Global Challenges Seminar Series
Francesco Amodio (McGill University) on “Labor market power and informality in Peru” organised by the Centro Studi Luca d’Agliano, BAFFI CAREFIN and the Department of Economics, Management and Quantitative Methods (University of Milan) in collaboration with the Dipartimento di Economia, Metodi Quantitativi e Strategie di Impresa (Università Milano Bicocca), and the Dipartimento di Ingegneria Gestionale (Politecnico di Milano).

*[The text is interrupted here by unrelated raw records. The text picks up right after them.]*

{"formula": "non-crystalline Ba23.7La21O55.3", "xc": "ML-r²SCAN with HSE06's shift", "remark": "a learned potential made the glass; this method failed a lab check", "estimated Tauc-plot optical bandgap [eV]": 4.1}
{"formula": "amorphous Ta22Se27Nb51", "xc": "ML-r²SCAN with HSE06's shift", "remark": "a learned potential made the glass; this method failed a lab check", "estimated Tauc-plot optical bandgap [eV]": 2.7}
{"formula": "non-crystalline Al18.5Ta13.1Ba3.9O64.5", "xc": "ML-r²SCAN with HSE06's shift", "remark": "a learned potential made the glass; this method failed a lab check", "estimated Tauc-plot optical bandgap [eV]": 5.0}
{"formula": "non-crystalline GaAsSe (atomic ratio Ga:As:Se = 51:27:22)", "xc": "ML-r²SCAN with HSE06's shift", "remark": "a learned potential made the glass; this method failed a lab check", "estimated Tauc-plot optical bandgap [eV]": 1.1}
{"formula": "non-crystalline Si22.3B9.1Ge3.5O65.2", "xc": "ML-r²SCAN with HSE06's shift", "remark": "a learned potential made the glass; this method failed a lab check", "estimated Tauc-plot optical bandgap [eV]": 6.7}
{"formula": "non-crystalline GeTeS (atomic ratio Ge:Te:S = 11:67:22)", "xc": "ML-r²SCAN with HSE06's shift", "remark": "a learned potential made the glass; this method failed a lab check", "estimated Tauc-plot optical bandgap [eV]": 0.7}
{"formula": "amorphous Zr69Ti20Co11 oxide", "xc": "ML-r²SCAN with HSE06's shift", "remark": "a learned potential made the glass; this method failed a lab check", "estimated Tauc-plot optical bandgap [eV]": 4.3}
{"formula": "amorphous Ge55Al45 oxynitride with 34% N", "xc": "ML-r²SCAN with HSE06's shift", "remark": "a learned potential made the glass; this method failed a lab check", "estimated Tauc-plot optical bandgap [eV]": 3.9}
{"formula": "non-crystalline Ta16.8Zr13.7O69.5", "xc": "ML-r²SCAN with HSE06's shift", "remark": "a learned potential made the glass; this method failed a lab check", "estimated Tauc-plot optical bandgap [eV]": 4.8}
{"formula": "non-crystalline Hf17.8Y9.8Si7.3O65", "xc": "ML-r²SCAN with HSE06's shift", "remark": "a learned potential made the glass; this method failed a lab check", "estimated Tauc-plot optical bandgap [eV]": 5.7}
{"formula": "non-crystalline Hf21.4Sc19O36.4N23.3", "xc": "ML-r²SCAN with HSE06's shift", "remark": "a learned potential made the glass; this method failed a lab check", "estimated Tauc-plot optical bandgap [eV]": 3.4}
{"formula": "amorphous Ta38Hf29Nb22Y11 oxide", "xc": "ML-r²SCAN with HSE06's shift", "remark": "a learned potential made the glass; this method failed a lab check", "estimated Tauc-plot optical bandgap [eV]": 4.5}
{"formula": "non-crystalline Si13.4Al13La11.9O56.8N4.9", "xc": "ML-r²SCAN with HSE06's shift", "remark": "a learned potential made the glass; this method failed a lab check", "estimated Tauc-plot optical bandgap [eV]": 5.5}
{"formula": "amorphous Si77La17Zr6 oxynitride with 28% N", "xc": "ML-r²SCAN with HSE06's shift", "remark": "a learned potential made the glass; this method failed a lab check", "estimated Tauc-plot optical bandgap [eV]": 4.6}
{"formula": "non-crystalline Zr32.7Ga7.2O27.6N32.4", "xc": "ML-r²SCAN with HSE06's shift", "remark": "a learned potential made the glass; this method failed a lab check", "estimated Tauc-plot optical bandgap [eV]": 3.0}
{"formula": "non-crystalline Hf35.8B3.1O30.5N30.5", "xc": "ML-r²SCAN with HSE06's shift", "remark": "a learned potential made the glass; this method failed a lab check", "estimated Tauc-plot optical bandgap [eV]": 3.3}
{"formula": "non-crystalline Si13.6Sn10.8Ga7.9Zn3.6O64.2", "xc": "ML-r²SCAN with HSE06's shift", "remark": "a learned potential made the glass; this method failed a lab check", "estimated Tauc-plot optical bandgap [eV]": 3.5}
{"formula": "amorphous Hf72Sb28 oxide", "xc": "ML-r²SCAN with HSE06's shift", "remark": "a learned potential made the glass; this method failed a lab check", "estimated Tauc-plot optical bandgap [eV]": 4.4}
{"formula": "non-crystalline MgGeAsSe (atomic ratio Mg:Ge:As:Se = 11:19:4:66)", "xc": "ML-r²SCAN with HSE06's shift", "remark": "a learned potential made the glass; this method failed a lab check", "estimated Tauc-plot optical bandgap [eV]": 1.9}
{"formula": "non-crystalline InAsSe (atomic ratio In:As:Se = 27:7:66)", "xc": "ML-r²SCAN with HSE06's shift", "remark": "a learned potential made the glass; this method failed a lab check", "estimated Tauc-plot optical bandgap [eV]": 1.3}
{"formula": "non-crystalline In28.3Zn9.7W2.4O59.5", "xc": "ML-r²SCAN with HSE06's shift", "remark": "a learned potential made the glass; this method failed a lab check", "estimated Tauc-plot optical bandgap [eV]": 2.4}
{"formula": "non-crystalline GaGeTe (atomic ratio Ga:Ge:Te = 44:29:27)", "xc": "ML-r²SCAN with HSE06's shift", "remark": "a learned potential made the glass; this method failed a lab check", "estimated Tauc-plot optical bandgap [eV]": 0.7}
{"formula": "non-crystalline Si32.7Mg1O66.3", "xc": "ML-r²SCAN with HSE06's shift", "remark": "a learned potential made the glass; this method failed a lab check", "estimated Tauc-plot optical bandgap [eV]": 7.7}
{"formula": "non-crystalline Ti30.2La3.7O66", "xc": "ML-r²SCAN with HSE06's shift", "remark": "a learned potential made the glass; this method failed a lab check", "estimated Tauc-plot optical bandgap [eV]": 4.1}
{"formula": "amorphous Si76Mo24 oxynitride with 60% N", "xc": "ML-r²SCAN with HSE06's shift", "remark": "a learned potential made the glass; this method failed a lab check", "estimated Tauc-plot optical bandgap [eV]": 3.3}
{"formula": "amorphous Hf59Ti23Ge18 oxide", "xc": "ML-r²SCAN with HSE06's shift", "remark": "a learned potential made the glass; this method failed a lab check", "estimated Tauc-plot optical bandgap [eV]": 4.4}
{"formula": "amorphous Ni61Al23P8K8 oxide", "xc": "ML-r²SCAN with HSE06's shift", "remark": "a learned potential made the glass; this method failed a lab check", "estimated Tauc-plot optical bandgap [eV]": 4.4}
{"formula": "non-crystalline Al18.2Si18.2O63.6", "xc": "ML-r²SCAN with HSE06's shift", "remark": "a learned potential made the glass; this method failed a lab check", "estimated Tauc-plot optical bandgap [eV]": 6.3}
{"formula": "non-crystalline GaTeSe (atomic ratio Ga:Te:Se = 10:85:5)", "xc": "ML-r²SCAN with HSE06's shift", "remark": "a learned potential made the glass; this method failed a lab check", "estimated Tauc-plot optical bandgap [eV]": 0.6}
{"formula": "non-crystalline Ti13Ta9.5Hf9.2O68.3", "xc": "ML-r²SCAN with HSE06's shift", "remark": "a learned potential made the glass; this method failed a lab check", "estimated Tauc-plot optical bandgap [eV]": 4.3}
{"formula": "non-crystalline Ge18.3Hf7.9W5.4O68.5", "xc": "ML-r²SCAN with HSE06's shift", "remark": "a learned potential made the glass; this method failed a lab check", "estimated Tauc-plot optical bandgap [eV]": 4.5}
{"formula": "non-crystalline Ge24.7Si8.7O66.7", "xc": "ML-r²SCAN with HSE06's shift", "remark": "a learned potential made the glass; this method failed a lab check", "estimated Tauc-plot optical bandgap [eV]": 5.2}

When employers face little competition for labor, i.e. have labor market power, they can suppress wages below marginal productivity. Labor market power and its consequences have rarely been studied in low-income countries, despite the existence of substantial labor market frictions affecting the overall extent of competition among employers, and large levels of informality affecting the workers’ employment opportunities. This paper studies the extent and implications of labor market power in Peru. We present a general equilibrium model where labor market power results from (i) worker selection across formal employment and informal self-employment, and (ii) labor market concentration. The theory highlights the equilibrium relationship between labor market power, informality, wages and income. Using firm and household-level data, we document variation in the extent of concentration across local labor markets over time. We show that when labor market concentration is high wages are low for both formal employees and informal self-employed. Moreover, informal self-employment rates are larger, and average skill levels are lower in both the formal and informal sectors. This is consistent with our model and a scenario where worker ability in the formal and informal sector are strongly positively correlated, but returns from informal self-employment are more dispersed.